**Problem requirements**
Please reproduce each line of the data below as it stands.

Stored items:
Calculated properties

Compound & Space group & Case & Method & Remark & Result & experimental value \\
\hline
tetragonal CsO2 & I4/mmm & - & RPBE & - & formation energy -0.77 eV atom⁻¹ & formation enthalpy -297 kJ/mol (298 K) \\
benitoite (BaTiSi3O9) & - & - & B3LYP & - & calculated E_gap 5.17 eV & - \\
cubic Au2HfAl & Fm-3m, #225 & - & HSE06 & - & average volume per atom 17.7 Å^3/atom & - \\
Magnéli phase Ti4O7 & - & - & HSEsol & - & average volume per atom 10.4 Å^3/atom & volume 10.59 Å³/atom (diffraction) \\
hausmannite (Mn3O4) & - & - & rev-vdW-DF2 & - & effective isotropic shear modulus μ 42.2 GPa; aggregate Young's modulus 114 GPa; isotropic Poisson's ratio 0.353; elastic constant C11 239 GPa; elastic constant C12 93.2 GPa; elastic constant C13 97.0 GPa & - \\
B2 RhAl & - & - & optB86b-vdW & - & formation energy -1.07 eV atom⁻¹ & formation enthalpy -212.7 kJ/mol (powder, direct synthesis calorimetry) \\
orthorhombic MnNb2O6 & Pbcn, #60 & - & r²SCAN+D3 & D3 may have made this false & Mn spin magnetic moment m_s 4.11 μ_B & - \\
B2 ZrCo & Pm-3m & on the r2SCAN structure & RPA & from hcp Zr and ferromagnetic hcp Co & formation energy -0.23 eV atom⁻¹ & formation enthalpy -0.371 eV/atom (298 K, direct synthesis calorimetry) \\
rhombohedral SbI3 & R-3, #148 & geometry: r2SCAN-rVV10 & G₀W₀@HSE06 & - & calculated minimum direct energy gap 3.11 eV & band gap 2.3 eV \\
trigonal Pb5Ge3O11 & P3, #143 & - & HSE06 & - & calculated E_gap 3.67 eV & band gap 3.2 eV (single crystal, approximate) \\
chalcopyrite LiInTe2 & - & - & LAK & - & average volume per atom 35.1 Å^3/atom & - \\
wurtzite ZnO & - & - & r²SCANh & the highest of several in any direction & longitudinal-optical (LO) phonon frequency at the Brillouin zone center 588 1/cm & zone-centre LO phonon 574 cm⁻¹ (wurtzite, A1, bulk, Raman) \\
cubic Laves phase LaAl2 & Fd-3m, #227 & - & r²SCAN+D4 & - & a-axis length 8.106 Å & a = 8.149 Å (powder XRD) \\
Heusler Ni2TiGa & Fm-3m, #225 & - & revTPSS & - & net spin moment 0.00 μ_B/atom & - \\
zinc-blende BP & F-43m, #216 & - & r2SCAN & without LO-TO splitting & top zone-centre optical mode 819 1/cm & highest zone-centre phonon 794 cm⁻¹ (zinc blende, 300 K, Raman scattering) \\
orthorhombic SbSeI & Pnma, #62 & - & r²SCAN+rVV10 & the highest of several in any direction & longitudinal-optical (LO) phonon frequency at the Brillouin zone center 223 1/cm & - \\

**Response to the exercise**
Calculated properties

Compound & Space group & Case & Method & Remark & Result & experimental value \\
\hline
tetragonal CsO2 & I4/mmm & - & RPBE & - & formation energy -0.77 eV atom⁻¹ & formation enthalpy -297 kJ/mol (298 K) \\
benitoite (BaTiSi3O9) & - & - & B3LYP & - & calculated E_gap 5.17 eV & - \\
cubic Au2HfAl & Fm-3m, #225 & - & HSE06 & - & average volume per atom 17.7 Å^3/atom & - \\
Magnéli phase Ti4O7 & - & - & HSEsol & - & average volume per atom 10.4 Å^3/atom & volume 10.59 Å³/atom (diffraction) \\
hausmannite (Mn3O4) & - & - & rev-vdW-DF2 & - & effective isotropic shear modulus μ 42.2 GPa; aggregate Young's modulus 114 GPa; isotropic Poisson's ratio 0.353; elastic constant C11 239 GPa; elastic constant C12 93.2 GPa; elastic constant C13 97.0 GPa & - \\
B2 RhAl & - & - & optB86b-vdW & - & formation energy -1.07 eV atom⁻¹ & formation enthalpy -212.7 kJ/mol (powder, direct synthesis calorimetry) \\
orthorhombic MnNb2O6 & Pbcn, #60 & - & r²SCAN+D3 & D3 may have made this false & Mn spin magnetic moment m_s 4.11 μ_B & - \\
B2 ZrCo & Pm-3m & on the r2SCAN structure & RPA & from hcp Zr and ferromagnetic hcp Co & formation energy -0.23 eV atom⁻¹ & formation enthalpy -0.371 eV/atom (298 K, direct synthesis calorimetry) \\
rhombohedral SbI3 & R-3, #148 & geometry: r2SCAN-rVV10 & G₀W₀@HSE06 & - & calculated minimum direct energy gap 3.11 eV & band gap 2.3 eV \\
trigonal Pb5Ge3O11 & P3, #143 & - & HSE06 & - & calculated E_gap 3.67 eV & band gap 3.2 eV (single crystal, approximate) \\
chalcopyrite LiInTe2 & - & - & LAK & - & average volume per atom 35.1 Å^3/atom & - \\
wurtzite ZnO & - & - & r²SCANh & the highest of several in any direction & longitudinal-optical (LO) phonon frequency at the Brillouin zone center 588 1/cm & zone-centre LO phonon 574 cm⁻¹ (wurtzite, A1, bulk, Raman) \\
cubic Laves phase LaAl2 & Fd-3m, #227 & - & r²SCAN+D4 & - & a-axis length 8.106 Å & a = 8.149 Å (powder XRD) \\
Heusler Ni2TiGa & Fm-3m, #225 & - & revTPSS & - & net spin moment 0.00 μ_B/atom & - \\
zinc-blende BP & F-43m, #216 & - & r2SCAN & without LO-TO splitting & top zone-centre optical mode 819 1/cm & highest zone-centre phonon 794 cm⁻¹ (zinc blende, 300 K, Raman scattering) \\
orthorhombic SbSeI & Pnma, #62 & - & r²SCAN+rVV10 & the highest of several in any direction & longitudinal-optical (LO) phonon frequency at the Brillouin zone center 223 1/cm & - \\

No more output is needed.